I got a phone call last October from a friend I hadn’t spoken to for at least 10 years. Her college age son was tanking; drugs, depression, failing grades.  So I helped the family find the help they needed.  

And then I didn’t hear from her again.  Then last week- another call- this time with way more panic. Things are much worse- or maybe what’s surfacing is revealing how bad things really are. 

I get phone calls like this from time to time. People think of me in darker moments. I am honored. They reach out. I listen. I rarely have answers.  Usually it isn’t answers they are looking for, they just need to hear themselves think and find a strategy to get through the next month, week, or 24 hours. 

Except in that conversation from last week I broke from my typical role as the friend who listens well and instead, after lots of listening, I spoke up and surprised myself with what came out of my mouth.  Here’s the gist: 

 Our secular culture is failing our kids.  (And I’m pissed.)

That’s what I realize when I hear stories of kids who have so much . . . intact families, hard working parents, great educations, parents who have invested in their talents and abilities, material needs met, et. al. . . . struggling with suicidal thoughts, depression, and feeling like life has no value and meaning.  (Life’s super complicated and multiple factors come into play with mental health so please don’t hear me oversimplifying. I just want to emphasize one aspect.)

Here’s what I think:  When we separate our lives from the divine- from this idea that we were created by a being greater than ourselves, for a purpose greater than ourselves- we fall into a hole of existential void and meaninglessness. (Thinking of Sartre and his play No Exit.) 

Our culture promises us that if we work hard to develop our minds and our talents and we grind out a good living that provides for all of our material needs, we’ll find happiness.  We’re taught contentment lies just up ahead, right around the corner, as we strive to develop our intellect and talents, as we accumulate achievement, recognition, and material stuff.  It’s a lie. There is no pot of gold at the end of this rainbow.  

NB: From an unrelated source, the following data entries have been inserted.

Calculated properties

C-doped monoclinic Hf₀.₅Zr₀.₅O₂ (P21/c) with 6.25% of cation sites substituted, relaxed lattice parameters and positions (zero stress), one Hf₁₅Zr₁₅C₂O₆₄ SQS, no configurational averaging | r2SCAN meta-GGA (remark: not checked against measurements) | shortest axis of the pseudocubic unit cell: 5.162 Å | intermediate pseudocubic lattice constant: 5.167 Å | longest pseudocubic axis: 5.326 Å
a shorted capacitor of tetragonal (P4mm) BaTiO3 (001) between VN(001) electrodes, 17 cation planes thick, ending in BaO, rock-salt VN strained to fit the film, abrupt single-domain model | PBEsol on r2SCAN+rVV10 geometries (remark: not checked against measurements; carriers spilled into the film in r2SCAN+rVV10, so barriers and fields reflect a pinned band edge, not the interface) | Ez in the film (+z along the out-of-plane polarization): 1.5 MV/cm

DFT results

Crystal & Case & Theory & Remark & Result \\
\hline
antiparallel bilayer of InSe in AbbA CbbC stacking & sites labeled bottom to top, uppercase for anions and lowercase for cations & HSE06-D3(BJ) on r2SCAN+rVV10 geometries & not checked against measurements; sensitive to the layer spacing, which this method didn't relax & energy relative to AbbA BaaB stacking -9.54 meV per unit cell \\
antiparallel bilayer of GaS in AbbA CbbC stacking & sites labeled bottom to top, uppercase for anions and lowercase for cations & DFT (LDA) & not checked against measurements & energy relative to AbbA BaaB stacking 3.20 meV per unit cell; interlayer spacing between the facing atomic planes 2.993 Å; interlayer shear mode of rigid layers 16.9 cm-1; interlayer breathing mode of rigid layers 27.9 cm-1 \\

First-principles data

Q: What does Boltzmann equation in the hybrid HSE06, with Mg's mass set to 112.4 give for MgCd2Te3 (Cc, #9) (temperature: 300, grain: 20, mass of: Mg, mass: 112.4)?
A: The relative contribution of four-phonon processes to the scattering of heat-carrying modes at room temperature, from the HSE06 Boltzmann transport equation with the atomic mass of one element modified is 22.6 %, the κL-weighted median phonon MFP at room temperature (HSE06 BTE, one element's atomic mass modified) is 184.9 nm, the a-axis lattice thermal conductivity at room temperature (BTE, HSE06, atomic mass of one element modified) is 5.80 W/(m K), the κph,b (300 K, HSE06 BTE, modified mass for one atomic species) is 5.65 W/(m K), the lattice thermal conductivity along the c axis at room temperature (BTE, HSE06) with the atomic mass of one element altered is 6.09 W/(m K) and the HSE06 mean phonon thermal conductivity κph from the Boltzmann transport equation for 20 nm grains at room temperature with the mass of one atomic species altered is 1.40 W/(m K).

monoclinic MoTaO4 (C2/m) | DFT-r2SCAN | net magnetic moment μ: 0.00 Bohr magnetons per atom
tetragonal VAgF4 (I41md) | r2SCAN+rVV10 | net magnetic moment μ: 0.00 Bohr magnetons per atom
Ni(NH3)2Cl2 (Imm2) | r2SCAN+rVV10 | net magnetic moment μ: 0.00 Bohr magnetons per atom
monoclinic Na2FeS2O8 (C2) | DFT-r2SCAN | net magnetic moment μ: 0.00 Bohr magnetons per atom
Tl2ZnBr4 (Pnma) | r2SCAN+rVV10 | net magnetic moment μ: 0.00 Bohr magnetons per atom
tetragonal HfPbN2 (P4/nmm) | DFT-r2SCAN | net magnetic moment μ: 0.00 Bohr magnetons per atom
tetragonal Zn4HgS5 (I-4) | r2SCAN+rVV10 | net magnetic moment μ: 0.00 Bohr magnetons per atom
MgBe2N2 (P-3m1) | DFT-HSE06 | net magnetic moment μ: 0.00 Bohr magnetons per atom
DFT results

hybrid DFT (HSE06) gives interstitial H next to interstitial H in 4H-SiC [P63mc] (in its lowest form at each charge) (remark: not checked against measurements) a lowest principal value of the force dipole tensor at defect charge q = 0 (positive when it dilates the crystal) of 5.2 eV, a second-largest principal component of the elastic dipole tensor for charge state 0 (positive if the defect expands the lattice) of 7.0 eV and a P_1 in the 0 charge state (elastic dipole principal values ordered P_1 ≥ P_2 ≥ P_3, positive for dilatation of the crystal) of 7.0 eV.

DFT (r2SCAN) predicts that interstitial F next to interstitial H in monoclinic HfO2 [P21/c] (in its lowest form at each charge) (remark: not checked against measurements) has a lowest principal value of the force dipole tensor at defect charge q = 0 (positive when it dilates the crystal) of 0.8 eV, a second-largest principal component of the elastic dipole tensor for charge state 0 (positive if the defect expands the lattice) of 7.7 eV and a P_1 in the 0 charge state (elastic dipole principal values ordered P_1 ≥ P_2 ≥ P_3, positive for dilatation of the crystal) of 10.2 eV.

hybrid DFT (HSE06) gives an interstitial Zr atom in silicon (most stable geometry for each charge state) (remark: the spin is unsure) a lowest principal value of the force dipole tensor at defect charge q = 0 (positive when it dilates the crystal) of 7.6 eV, a second-largest principal component of the elastic dipole tensor for charge state 0 (positive if the defect expands the lattice) of 8.2 eV and a P_1 in the 0 charge state (elastic dipole principal values ordered P_1 ≥ P_2 ≥ P_3, positive for dilatation of the crystal) of 8.2 eV.

DD-r²SCAN gives a defect pair of Ge at the Al position and Si at the Al position in aluminum nitride (most stable geometry for each charge state) (remark: not checked against measurements) a lowest principal value of the elastic dipole tensor for q = -2, E_F = E_VBM (positive = expansive) of 9.4 eV, an intermediate principal component of the defect elastic dipole in charge state -2, Fermi energy at the valence-band maximum, positive for a defect that expands the host of 15.9 eV and a P_1 in the -2 charge state for E_F = E_v (elastic dipole principal values ordered P_1 ≥ P_2 ≥ P_3, positive for dilatation of the crystal) of 23.3 eV.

Calculated properties

With rev-vdW-DF2, we obtain for ordered SnS1.5Se0.5 (space group P-1, triclinic) (remark: doubtful: it relaxed to a cell whose proportions differ from the given one's by over 8%) a cell volume per atom of 23.9 Å^3/atom.

Calculations on Au4Pd4Ge (space group I4/mmm, tetragonal) with OFR2 yield a cell volume per atom of 15.9 Å^3/atom.

With rVV10, we obtain for C5H4N2Se2 (space group P21/m) (+2% biaxial strain in the (010) plane) (remark: doubtful: the cells may be in different spin or electronic states, so their differences needn't come from the stated change) a cell volume per atom of 12.3 Å^3/atom.

Calculations on CdI3 (space group C2, monoclinic) (+1.6% biaxial strain in the (100) plane) with PET-MAD-S 1.6 (machine-learned potential) yield a cell volume per atom of 46.1 Å^3/atom.

Calculations on Ag3VTe4 (space group P-43m, cubic) with HSE06 yield a cell volume per atom of 34.3 Å^3/atom.

With PBEsol, we obtain for Ni3Pt5Si4 (space group I-42m, tetragonal) (I-42m order with 42% unlike pairs) a cell volume per atom of 14.1 Å^3/atom.

With r2SCAN, we obtain for Ba2Pd4AuP3 (space group P-4m2, tetragonal) a cell volume per atom of 20.0 Å^3/atom.

Calculations on Sr2NiO3I (space group P4/nmm, tetragonal) with r2SCAN+rVV10 yield a cell volume per atom of 17.7 Å^3/atom.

Viktor Frankl, Holocaust survivor and author of one of my favorite books, Man’s Search for Meaning, wrote, “Ever more people today have the means to live, but no meaning to live for.” Exactly. 

Our kids don’t have Frankl’s words for it, but they sense it. They sense something’s lacking, they just can’t put their finger on it. So they look for it in experiences.  They might look to achievement. Or they might look to experimenting with potentially addictive substances and risky behaviors- just to see if they can find meaning and life. They are simply searching for a something - a spark- that lets them know they are fully alive.  They know something’s missing.

Here’s the deal.  If they never know that they are part of the divine. If they never learn that they have been infused with purpose by a Creator. If they keep on hearing that this universe was created out of some weird explosion and life’s completely random, and they are completely random, then they will struggle to lock into purpose and an awareness of their destiny.  

They’ll be vulnerable to the abundant traps and distractions and false promises the media and culture set in their paths.  And our kids will try anything to get rid of the feelings of hopelessness and meaninglessness.  They’ll try anything.  

Parenting our kids well means we prepare our kids for life.  Leading our kids toward achievement and showing them how to be good people is really important. But it isn’t enough.  

Our kids need to know they have inherent worth and value – that they are part of a bigger picture- that they are made in the image of their Creator who has big dreams and purposes for their lives. Our kids need to come out of darkness and into Light. However you convey and display this- and maybe this means you have to set out on a search of your own – helping your kids to find meaning in their lives creates a root system that will keep them from being toppled over by the infinite storms life blows their way.   Anchors. 

This goes along with what Frankl emphasizes--  the crucial impact knowing there is meaning to one’s life has on one's capacity to survive life’s challenges. He said, “Life is never made unbearable by circumstances, but only by lack of meaning and purpose.”   We are spirit, soul, and body.  Meaning and purpose develop when we move past the material to the divine. 

Wherever you are on your own spiritual journey- I wish you the best- and I encourage you to invite your kids to join you; You’ll be giving them the gift of finding their meaning in a world that wants them to think there is none.  And with that, you'll be providing them with anchors for life that will out live your presence here on this planet. What a gift.